Note: Grammar action objects in Raku are very nice tool for modeling API for accessing parsed text

Final verdict

Perl hasn’t gotten much love in recent years, although old engineers refer to it as “duct tape that holds the Internet together,” and rebranding as Raku feels like an honest attempt to revamp Perl’s old glory. If this attempt is successful, time will tell.

Pros

Raku is one language that makes you feel like you’re not smart enough but in a good way. There are not many programming language constructs you can find elsewhere that are not present in some way or form in Raku.
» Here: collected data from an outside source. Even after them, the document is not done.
Within PBEsol, Mg-Hf co-doped wurtzite Al$_{0.75}$Sc$_{0.25}$N with 8.33% Mg and 8.33% Hf on the cation sites (zero external stress, random alloy modelled by one Al$_{28}$Sc$_{12}$Hf$_4$Mg$_4$N$_{48}$ SQS) (remark: not checked against measurements) is found to have an a-axis lattice parameter of 3.307 Å and a c-axis lattice parameter of 4.961 Å.
Within PBEsol, perovskite (SrTiO$_3$)_8 containing 5 substitutional Zr at Ti positions (one special quasirandom structure, stress-free, space group P1, pseudo-cubic axes ordered a ≤ b ≤ c) (remark: not checked against measurements) is found to have a cell length a of 4.018 Å, a unit cell parameter b of 4.020 Å, a c-axis lattice constant of 4.026 Å, a cell volume per formula unit of 65.02 Å^3, a mean interoctahedral B–X–B bond angle of 159.8 deg and a maximum deviation of the cell angles from 90° of 0.1 deg.
Measurements on LiPd (P-6m2) find a = 2.751, c = 4.227 Å (diffraction). hexagonal LiPd (P-6m2, no. 187) was studied in r2SCAN, where its a-axis length equals 2.7716 Å and its c-axis lattice parameter equals 4.1253 Å.
Within RPBE, L10 CdPt is found to have an a-axis length of 3.031 Å and a c-axis lattice parameter of 3.917 Å.
rutile TiO2 with 3 Sn for Ti in 8 formula units (one quasi-random cell, stress-free, space group C2, the ideal rutile cell's axes a ≤ b) was studied in PBEsol (remark: not checked against measurements; functionals give different space groups), where its cell length a equals 4.673 Å, its unit cell parameter b equals 4.673 Å, its c-axis lattice constant equals 3.042 Å, its cell volume per formula unit equals 33.21 Å^3 and its maximum deviation of the cell angles from 90° equals 0.3 deg.
Nd-doped wurtzite AlN with Nd on 4.17% of cation sites (zero external stress, random alloy modelled by one Al$_{46}$Nd$_2$N$_{48}$ SQS) was studied in HSE06 (remark: not checked against measurements), where its a-axis lattice parameter equals 3.138 Å and its c-axis lattice parameter equals 5.016 Å.
Ce-doped polar orthorhombic ZrO$_2$ (Pca2₁) with Ce on 6.25% of cation sites ((111) layer biaxially strained by +3%, one Zr$_{30}$Ce$_2$O$_{64}$ quasirandom cell, no configurational averaging) was studied in r²SCAN+rVV10 (remark: not checked against measurements), where its a-axis lattice parameter equals 5.357 Å, its b-axis lattice parameter equals 5.156 Å and its c-axis lattice parameter equals 5.159 Å.
Within r2SCAN, hexagonal Al$_5$W (P6$_3$22, no. 182) is found to have an a-axis length of 4.8692 Å and a c-axis lattice parameter of 8.8337 Å.
Zn-Hf co-doped wurtzite GaN with 25% Zn and 25% Hf on the cation sites (zero external stress, random alloy modelled by one Ga$_{24}$Zn$_{12}$Hf$_{12}$N$_{48}$ SQS) was studied in PBEsol (remark: not checked against measurements), where its a-axis lattice parameter equals 3.304 Å and its c-axis lattice parameter equals 5.211 Å.
polar orthorhombic (Pca21) ZrO2 with Gd on 12.5% of the cation sites, Ge on 6.25% of the cation sites and compensating vacancies on 3.12% of the O sites (stress-free, one quasi-random Zr26Gd4Ge2O62 cell) was studied in HSE06 (remark: not checked against measurements; the polar phase is strongly distorted), where its a-axis lattice parameter equals 5.272 Å, its b-axis lattice parameter equals 5.111 Å and its c-axis lattice parameter equals 5.141 Å.
perovskite-type SrTiO$_3$ (I4cm film in (001) orientation, strained -3% along both in-plane directions, a ≤ b in the pseudocubic basis) was studied in r²SCAN+rVV10 (remark: not checked against measurements), where its cell length a equals 3.780 Å, its unit cell parameter b equals 3.780 Å, its c-axis lattice constant equals 4.037 Å, its cell volume per formula unit equals 57.70 Å^3 and its mean interoctahedral B–X–B bond angle equals 167.8 deg.
Within r2SCAN, rock salt Al0.67Sc0.33N with Ga on 8.33% of the cation sites (stress-free, one quasi-random Al28Sc16Ga4N48 cell) is found to have an a-axis lattice parameter of 4.232 Å.
Within PBEsol, held-flat layered hexagonal Al$_{0.83}$Sc$_{0.17}$N with 12.5% O substituting on the anion sublattice and 4.17% charge-compensating vacancies on the cation sublattice (zero external stress, random alloy modelled by one Al$_{38}$Sc$_8$N$_{42}$O$_6$ SQS) (remark: not checked against measurements) is found to have an a-axis lattice parameter of 3.370 Å and a c-axis lattice parameter of 4.190 Å.
halite-type Al$_{0.75}$Sc$_{0.25}$N with indium replacing 2.08% of the host cations (zero external stress, random alloy modelled by one Al$_{35}$Sc$_{12}$InN$_{48}$ SQS) was studied in PBEsol (remark: not checked against measurements), where its a-axis lattice parameter equals 4.187 Å.
Within HSE06, wurtzite GaN doped with 33.3% Sc on the cation sites, with the dopants aligned in continuous columns along the c axis (σ = 0, Ga$_{32}$Sc$_{16}$N$_{48}$ supercell) is found to have an a-axis lattice parameter of 3.304 Å and a c-axis lattice parameter of 5.202 Å.
Ca-doped wurtzite ZnO with Ca on 4.17% of cation sites (zero external stress, random alloy modelled by one Zn$_{46}$Ca$_2$O$_{48}$ SQS) was studied in HSE06 (remark: not checked against measurements), where its a-axis lattice parameter equals 3.270 Å and its c-axis lattice parameter equals 5.235 Å.
Zn-Zr co-doped wurtzite AlN with 25% Zn and 25% Zr on the cation sites (zero external stress, random alloy modelled by one Al$_{24}$Zn$_{12}$Zr$_{12}$N$_{48}$ SQS) was studied in r²SCAN+rVV10 (remark: not checked against measurements), where its a-axis lattice parameter equals 3.287 Å and its c-axis lattice parameter equals 5.063 Å.
Within PBEsol, wurtzite-type AlN substituted with beryllium on 6.25% of the cation sites and compensating nitrogen vacancies on 2.08% of the nitrogen sites (zero external stress, random alloy modelled by one Al$_{45}$Be$_3$N$_{47}$ SQS) (remark: not checked against measurements) is found to have an a-axis lattice parameter of 3.109 Å and a c-axis lattice parameter of 4.960 Å.
Fe-doped wurtzite AlN with Fe on 16.7% of cation sites (zero external stress, random alloy modelled by one Al$_{40}$Fe$_8$N$_{48}$ SQS) was studied in PBEsol (remark: not checked against measurements; an electronic state is unsure), where its a-axis lattice parameter equals 3.131 Å and its c-axis lattice parameter equals 5.013 Å.
Sr-Si co-doped wurtzite AlN with 12.5% Sr and 12.5% Si on the cation sites (zero external stress, random alloy modelled by one Al$_{36}$Sr$_6$Si$_6$N$_{48}$ SQS) was studied in HSE06 (remark: not checked against measurements), where its a-axis lattice parameter equals 3.188 Å and its c-axis lattice parameter equals 5.105 Å.
Within PBEsol, calcium-doped Hf$_{0.5}$Zr$_{0.5}$O$_2$ in the polar Pca2_1 phase, Ca on 6.25% of cation sites with compensating V_O on 3.12% of O sites (zero external stress, random alloy modelled by one Hf$_{15}$Zr$_{15}$Ca$_2$O$_{62}$ SQS) (remark: not checked against measurements) is found to have an a-axis lattice parameter of 5.249 Å, a b-axis lattice parameter of 5.039 Å and a c-axis lattice parameter of 5.097 Å.
Within PBEsol, polar orthorhombic (Pca21) ZrO2 with La on 12.5% of the cation sites and compensating vacancies on 3.12% of the O sites, with the dopants filling adjacent cation planes in turn, normal to the polar phase's b axis (stress-free, Zr28La4O62 cell) (remark: not checked against measurements) is found to have an a-axis lattice parameter of 5.283 Å, a b-axis lattice parameter of 5.137 Å and a c-axis lattice parameter of 5.149 Å.
a rutile TiO$_2$ supercell (8 formula units) containing 1 interstitial H plus 1 Al substituting for Ti (energetically preferred among sampled configurations, (110) thin film coherent with IrO$_2$, P1 structure, axes a ≤ b of the rutile parent cell) was studied in PBEsol (remark: not checked against measurements), where its cell length a equals 4.437 Å, its unit cell parameter b equals 4.524 Å, its c-axis lattice constant equals 3.154 Å, its cell volume per formula unit equals 31.66 Å^3 and its maximum deviation of the cell angles from 90° equals 1.0 deg.
Within PBEsol, rhombohedral dibarium nitride (Ba$_2$N) (R-3m, no. 166) (remark: without dispersion, so weakly bound layers or chains may lie too far apart) is found to have a unit-cell parameter a referred to hexagonal axes of 3.924 Å and a lattice parameter c (hexagonal setting) of 22.471 Å.
wurtzite GaN with B on 16.7% of the cation sites ((0001) film at -1% biaxial strain, one quasi-random Ga40B8N48 cell) was studied in PBEsol (remark: not checked against measurements), where its a-axis lattice parameter equals 3.043 Å and its c-axis lattice parameter equals 5.071 Å.
In experiments on ScIr (Pm-3m), a = 3.206 Å (diffraction). Within r2SCAN, B2 ScIr (Pm-3m) is found to have an a-axis length of 3.212 Å.
Experiment gives Cu2HfIn (Fm-3m) a = 6.351 Å (single crystal, single-crystal X-ray diffraction). Within RPBE, Cu2HfIn (Fm-3m) is found to have an a-axis length of 6.478 Å.
Within r²SCAN+rVV10, halite-type GaN with lutetium replacing 33.3% of the host cations (zero external stress, random alloy modelled by one Ga$_{32}$Lu$_{16}$N$_{48}$ SQS) (remark: not checked against measurements) is found to have an a-axis lattice parameter of 4.460 Å.
halite-type Al$_{0.67}$Sc$_{0.33}$N with indium replacing 4.17% of the host cations (zero external stress, random alloy modelled by one Al$_{30}$Sc$_{16}$In$_2$N$_{48}$ SQS) was studied in LDA (remark: not checked against measurements), where its a-axis lattice parameter equals 4.205 Å.
magnesium-doped HfO$_2$ in the polar Pca2_1 phase, Mg on 3.12% of cation sites with compensating V_O on 1.56% of O sites ((001) layer biaxially strained by 0%, one Hf$_{31}$MgO$_{63}$ quasirandom cell, no configurational averaging) was studied in r2SCAN (remark: not checked against measurements), where its a-axis lattice parameter equals 5.239 Å, its b-axis lattice parameter equals 5.028 Å and its c-axis lattice parameter equals 5.070 Å.
Mg-Ti co-doped wurtzite GaN with 25% Mg and 25% Ti on the cation sites (zero external stress, random alloy modelled by one Ga$_{24}$Mg$_{12}$Ti$_{12}$N$_{48}$ SQS) was studied in LDA (remark: not checked against measurements), where its a-axis lattice parameter equals 3.231 Å and its c-axis lattice parameter equals 5.119 Å.
planar-constrained hexagonal h-GaN with 33.3% of the cations replaced by Gd (zero external stress, random alloy modelled by one Ga$_{32}$Gd$_{16}$N$_{48}$ SQS) was studied in r²SCAN+rVV10 (remark: not checked against measurements), where its a-axis lattice parameter equals 3.551 Å and its c-axis lattice parameter equals 4.903 Å.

I’d say that developers who have mastered Raku can pretty much write any piece of software they can imagine. It’s really that powerful.

Cons

However, if you’re not familiar with Perl, Raku will feel like an alien language, making the learning curve damn steep. There are so many constructs not present in popular languages today that learning Raku feels like a lobotomy. Documentation is poor right now, the interpreter is slow, and you can make a case that rebranding from Perl is halfway done.

When and where to use it

  • You want a swiss army knife of a language, and you have time and brain power to invest in learning it
  • You are in an environment where you need to do a lot of duck-taping, writing scripts, parsers, or any text-processing programs
  • You love exploring exotic concepts in computing and need a language that will make your brain melt by opening new horizons
  • You want to improve your Perl codebase
  • You have a long white beard and love regex

Raku in 2024 and beyond

When it comes to Raku’s future, to be perfectly honest, I have no predictions. There’s a pretty big and enthusiastic community behind Raku, and people who use it really love it. And I can see why. Although Perl keeps dropping in popularity, I will keep an eye on Raku, if nothing else, to see what intelligent alien engineers behind it will come up with next. However, the world, and especially the software development world, is moving fast, and competition between languages is getting hotter. I truly hope Raku finds its niche and survives, but I would not bet my future on it.

Outro

This was a hell of a ride, and as usual, if you came this far, thank you for reading. See you in the next challenge.